On Wed, Aug 29, 2018 at 4:17 PM Arthur Krewat <krewat@kilonet.net> wrote:
LOL - very true, Clem. That was a shameless bit of self-promotion. From what I can tell, SIMH does not support a DH11. Yet.
Note I have not tried this .... but from the simh mailing list:

  * The UNIBUS DH11 and DHU11 had 16 lines per interface
  * The QBUS DHV11 had 8 lines per interface
  * The QBUS CXY08 was DHU/DHV compatible and had 8 lines
  * The QBUS CXA16  "    "   "    "   "    "   "  16 lines

Supposely, the DHV11 works ..... its been on my >>round tuit<< list for a while to verify!!!!

 

But when is an emulated interrupt a bad thing? Except for the idle loop that may or may not be optimized, the rest is balls-to-the-wall CPU bound anyway.
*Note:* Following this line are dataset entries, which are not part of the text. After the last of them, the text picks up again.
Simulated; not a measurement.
{"formula": "IrGa", "space_group": "Pm-3m", "property": "Raman spectrum", "method": {"name": "harmonic modes at Γ, from force constants by perturbation theory in r²SCAN", "program": "The DFT code, with our own scripts for the modes and their symmetries", "known_error": "In our tests on 8 metals, half of 23 measured Raman lines were met within 2.1%, but three were 13 to 15% off."}, "notes": ["The k-points can move a metal's low modes far: in our tests a denser mesh raised one by half in one metal, and made a large imaginary one real in another.", "The values leave out spin–orbit coupling.", "The remaining notes are on the crystal's structure and ground state.", "A real form can lie above another if it is made at high pressure or temperature. DFT can also misrank two forms, as r²SCAN puts rutile above anatase, and hcp Co above bcc."], "values": {"lines_allowed_by_symmetry": 0, "strongest_line_cm-1": null, "strongest_line_percent_of_area": null, "strongest_line_efficiency_1e-9_per_cm_per_sr": 0, "total_efficiency_1e-9_per_cm_per_sr": 0, "lines": [], "optical_modes_by_where_symmetry_allows_them": {"infrared": "T1u"}}, "structure": {"cell": {"a": 3.026}, "sites": [["Ir", "1a", 0, 0, 0], ["Ga", "1b", 0.5, 0.5, 0.5]], "relaxed_in": "r²SCAN", "starting_structure": "a measured one from the Crystallography Open Database"}, "ground_state": {"method": "r²SCAN", "program": "dft", "energy_above_hull_meV_per_atom": 11, "magnetic_order": "none"}, "notes_on_the_results": {"notes": ["There is no first-order Raman line. Weaker scattering by pairs of phonons isn't calculated.", "A separate calculation of its harmonic spectrum, by frozen waves, found no imaginary mode at its own wavevectors.", "The remaining notes are on the crystal's structure and ground state.", "The crystal lies 11 meV per atom above another structure of this formula, one built by analogy with a form of ZrIr, in space group C2/m."]}, "run_times": {"this_property": ["r²SCAN DFPT Γ-point phonons with their ground state (2 atoms, 6,750 k-points): 28 s on 16 vCPUs (AMD EPYC)."]}}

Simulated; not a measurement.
{"formula": "C13H13N4O7P", "space_group": "P-1", "property": "Bader charges", "method": {"name": "r²SCAN+rVV10, with Bader's analysis of the density", "program": "our DFT code", "known_error": "In our tests on over 100 crystals, our DFT code's and VASP's mean charges of an element differed by 0.01 e in the median, and by about 0.3 e at most, in perchlorates, where our DFT code's match a calculation with all the electrons."}, "notes": ["Sites are numbered by element in the order of the structure's list, and are given only where an element's atoms differ by 0.05 e or more.", "A Bader charge is not an oxidation state: in a salt it's usually smaller, and in an alloy it also counts how the atoms share the space.", "Our own script averages the atoms' charges, and gives any maximum of the density on a bond between two like atoms of a non-metal or metalloid to those atoms."], "caution": "The crystal's structure or ground state is in some doubt; see the notes after the results.", "values": {"mean_charges_e": {"C": 0.13, "H": 0.13, "P": 3.74, "O": -0.89, "N": -0.23}, "charges_of_unlike_sites_e": {"C1": 0.41, "C2": 0.08, "C3": -0.69, "C4": 0.27, "C5": 0.05, "C6": -0.3, "C7": 0.01, "C8": 0.38, "C9": 0.01, "C10": 0.31, "C11": 0.63, "C12": 0.02, "C13": 0.53, "H1": 0.05, "H2": 0.09, "H3": 0.07, "H4": 0.13, "H5": 0.05, "H6": 0.14, "H7": 0.1, "H8": 0.08, "H9": 0.15, "H10": 0.1, "H11": 0.12, "H12": 0.12, "H13": 0.52, "O1": -0.52, "O2": -0.48, "O3": -1.38, "O4": -0.48, "O5": -0.5, "O6": -1.38, "O7": -1.5, "N1": 0.33, "N2": 0.35, "N3": -0.74, "N4": -0.85}, "mean_basin_volumes_Å3": {"C": 10.7, "H": 5.4, "P": 3.2, "O": 15.6, "N": 10.2}}, "structure": {"cell": {"a": 8.087, "b": 8.498, "c": 11.41, "alpha": 68.82, "beta": 89.59, "gamma": 85.15}, "sites": [["C", "2i", 0.0317, 0.0977, 0.2227], ["C", "2i", 0.1777, 0.6027, 0.0489], ["C", "2i", 0.2021, 0.7525, 0.0681], ["C", "2i", 0.2112, 0.5287, 0.5238], ["C", "2i", 0.215, 0.3556, 0.5557], ["C", "2i", 0.2269, 0.8807, 0.0869], ["C", "2i", 0.2506, 0.5598, 0.9557], ["C", "2i", 0.2741, 0.2029, 0.8648], ["C", "2i", 0.3002, 0.6277, 0.4217], ["C", "2i", 0.3023, 0.2793, 0.4826], ["C", "2i", 0.3576, 0.6608, 0.8644], ["C", "2i", 0.3887, 0.5516, 0.3509], ["C", "2i", 0.3901, 0.3756, 0.3757], ["H", "2i", 0.0551, 0.9712, 0.8085], ["H", "2i", 0.0335, 0.7966, 0.7596], ["H", "2i", 0.0985, 0.0151, 0.3085], ["H", "2i", 0.0995, 0.5158, 0.1147], ["H", "2i", 0.1416, 0.2045, 0.884], ["H", "2i", 0.1454, 0.2791, 0.6336], ["H", "2i", 0.2279, 0.4389, 0.9507], ["H", "2i", 0.302, 0.3288, 0.8039], ["H", "2i", 0.299, 0.763, 0.3991], ["H", "2i", 0.3123, 0.11, 0.8225], ["H", "2i", 0.3818, 0.7866, 0.8615], ["H", "2i", 0.4552, 0.6276, 0.2711], ["H", "2i", 0.4594, 0.1856, 0.307], ["P", "2i", 0.3022, 0.053, 0.1089], ["O", "2i", 0.0431, 0.5202, 0.6897], ["O", "2i", 0.0837, 0.7652, 0.5489], ["O", "2i", 0.1459, 0.1688, 0.1226], ["O", "2i", 0.2563, 0.0181, 0.6277], ["O", "2i", 0.3413, 0.032, 0.444], ["O", "2i", 0.372, 0.1637, 0.9793], ["O", "2i", 0.4274, 0.0055, 0.2116], ["N", "2i", 0.1071, 0.6099, 0.5926], ["N", "2i", 0.299, 0.0981, 0.5209], ["N", "2i", 0.4254, 0.5964, 0.7865], ["N", "2i", 0.4748, 0.3073, 0.2996]], "relaxed_in": "r²SCAN+rVV10", "starting_structure": "a measured one from the Crystallography Open Database"}, "ground_state": {"method": "r²SCAN+rVV10", "program": "our DFT code", "energy_above_hull_meV_per_atom": 510, "magnetic_order": "none"}, "notes_on_the_results": {"notes": ["The remaining notes are on the crystal's structure and ground state.", "Its volume ends 5% smaller than in the measured structure from which it began. The calculation leaves out thermal and zero-point expansion.", "In our tests on crystals of molecules, so narrow a gap in r²SCAN+rVV10 was typically 25 to 40% narrower than HSE06's, which may itself be too narrow."]}, "run_times": {"this_property": ["Our DFT code, r²SCAN+rVV10 single point with Bader charges (76 atoms, 72 k-points): 90 s on 16 vCPUs (Intel Xeon)."]}}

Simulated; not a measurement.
{"formula": "BaMgCdF6", "space_group": "Imma", "property": "effective masses", "method": {"name": "r²SCAN without spin–orbit coupling or phonons, as the bare bands' conductivity masses, averaged over each edge's carriers at 300 K", "program": "The DFT code and BoltzTraP2 26.3.1", "known_error": "We have no test on bands as narrow as its holes', whose masses depend strongly on the functional, and whose real carriers often hop as small polarons, while in our tests the electrons' masses of 12 semiconductors were 8% off HSE06's."}, "notes": ["A carrier's mass is the harmonic mean over directions.", "The distance to the next band is the least at one k-point, among the states within 0.1 eV of the edge.", "The remaining notes are on the crystal's structure and ground state.", "The gap of a halide in r²SCAN is typically 25 to 35% too narrow, by our tests."], "structure": {"cell": {"a": 7.053, "b": 7.214, "c": 10.057}, "sites": [["Ba", "4e", 0, 0.25, 0.5849], ["Mg", "4c", 0.25, 0.25, 0.25], ["Cd", "4a", 0, 0, 0], ["F", "4e", 0, 0.25, 0.1651], ["F", "4e", 0, 0.25, 0.8716], ["F", "16j", 0.2024, 0.0584, 0.3833]], "relaxed_in": "r²SCAN", "starting_structure": "a calculated one from the Alexandria database"}, "values": {"electron_mass_mₑ": 0.6, "electron_masses_by_direction_mₑ": {"along b": 0.58, "along a": 0.61, "along c": 0.63}, "electron_density_of_states_mass_mₑ": 0.6, "effective_density_of_conduction_states_at_300_K_per_cm3": 1.2e+19, "conduction_bottom_at": "Γ", "distance_to_the_next_conduction_band_eV": 2.43, "hole_mass_mₑ": 5.1, "hole_masses_by_direction_mₑ": {"along c": 2.4, "along a": 8.4, "along b": 19}, "hole_density_of_states_mass_mₑ": 13, "effective_density_of_valence_states_at_300_K_per_cm3": 1.2e+21, "valence_top_at": "Γ", "distance_to_the_next_valence_band_eV": 0.0}, "ground_state": {"method": "r²SCAN", "program": "dft", "energy_above_hull_meV_per_atom": 50, "magnetic_order": "none"}, "run_times": {"this_property": ["r²SCAN single point with band energies, 2 runs (18 atoms, 48 k-points): 10 s (bands at 1 k-point) and 22 s (bands at 38 k-points) on 4 vCPUs (Intel Xeon).", "r²SCAN single point with band energies, 4 runs (18 atoms, 48 k-points): from 30 s (bands at 260 k-points) to 75 s (bands at 320 k-points) on 16 vCPUs (Intel Xeon), summing to 2.8 min.", "BoltzTraP2, band interpolation and Boltzmann transport (18 atoms, 10 bands, 504 irreducible k-points): 5 s on 4 vCPUs (AMD EPYC).", "Together these used 47 vCPU-minutes."]}}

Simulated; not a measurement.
{"formula": "Y2MgS4", "space_group": "Cmc2_1", "property": "band gap", "method": {"name": "HSE06, without phonons or spin–orbit coupling, but for the values that name the coupling", "program": "dft", "known_error": "In our tests on 150 semiconductors to which it gave 1 to 4 eV, HSE06 missed the measured gap by 0.3 eV on average, and was up to about 1 eV too narrow in ionic ones."}, "notes": ["HSE06's band edges were sought on its k-mesh, at points where the ground state's bands lie at or near their edges, and where its own levels pointed to a narrower gap. So a place that symmetry doesn't fix is usually taken from those bands, and is only rough.", "Coordinates of k are in the reciprocal axes of the conventional cell."], "caution": "The crystal's structure or ground state is in some doubt; see the notes after the results.", "values": {"band_gap_eV": 2.22, "gap_type": "indirect", "valence_top_at": "near k = (0.1, 0, 0)", "conduction_bottom_at": "zone-boundary point k = (0, 1, 0)", "least_direct_gap_eV": 2.7, "least_direct_gap_at": "near k = (0, 0.78, 0)", "band_gap_with_spin_orbit_eV": 2.21}, "measured": ["Measured on MgY2S4 (phase not stated): band gap 2.38 eV (monoclinic).", "Measured on MgY2S4 (monoclinic): band gap 2.38 eV."], "structure": {"cell": {"a": 3.784, "b": 12.481, "c": 12.851}, "sites": [["Y", "4a", 0, 0.1184, 0], ["Y", "4a", 0, 0.3612, 0.2028], ["Mg", "4a", 0, 0.3751, 0.8394], ["S", "4a", 0, 0.013, 0.7903], ["S", "4a", 0, 0.2604, 0.3896], ["S", "4a", 0, 0.2901, 0.6504], ["S", "4a", 0, 0.4633, 0.0177]], "relaxed_in": "r²SCAN", "starting_structure": "a calculated one from the Materials Project"}, "ground_state": {"method": "r²SCAN", "program": "dft", "energy_above_hull_meV_per_atom": 20, "band_gap_eV": 1.72, "magnetic_order": "none"}, "notes_on_the_results": {"notes": ["The gap with spin–orbit coupling is HSE06's, less the 0.01 eV that the coupling takes from the gap in r²SCAN on this structure.", "The remaining notes are on the crystal's structure and ground state.", "Another structure of this formula, one from the Materials Project in space group Fd-3m, lies 9 meV per atom below the crystal."]}, "run_times": {"this_property": ["HSE06 single point with band energies (14 atoms, 48 k-points, bands at 2 k-points): 22 s on 16 vCPUs (AMD EPYC).", "r²SCAN+SOC single point with band energies (14 atoms, 40 k-points, with a search for the band edges over many further k-points): 39 s on 16 vCPUs (AMD EPYC).", "Together these used 16 vCPU-minutes.", "Of these, the runs added for a study of the band edges with spin–orbit coupling (methods run: r²SCAN+SOC) used 10 vCPU-minutes.", "A calculation may also rest on runs that weren't added for it."]}}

And these days, even emulated, we're orders of magnitude faster than the original hardware.
Yeah, but since the 780 was slow on interrupt processing, why stress it any more thsan you have too.

 

http://simh.trailing-edge.narkive.com/Sc9HBFZU/multiple-telnet-ports-in-simh-to-rsts-e-9-6

I recognize a familiar name in there ;)
Yeah a couple of them ;-)


 

But yeah, when a DZ11 was blazing away at 19200 baud (I hacked the TOPS-10 6.03A we had at LIRICS to support it), it made the system crawl.
No doubt.   CMU and MIT had front ends that put the serial lines on dedicated PDP-11s in front of the 10's - so the Tops (or ITS) only saw canonicalized I/O and it made a huge difference for those systems.  By the time Vaxen, I don't think DEC had yet realized what a problem the DZ was.   The DH's issue was cost (and space) since it was implemented in MSI TTL and took up a full 'PDP-11 System Unit' on the bus.  The DZ11 gave you 8 serial ports in a single PDP-11 slot, which was a huge win.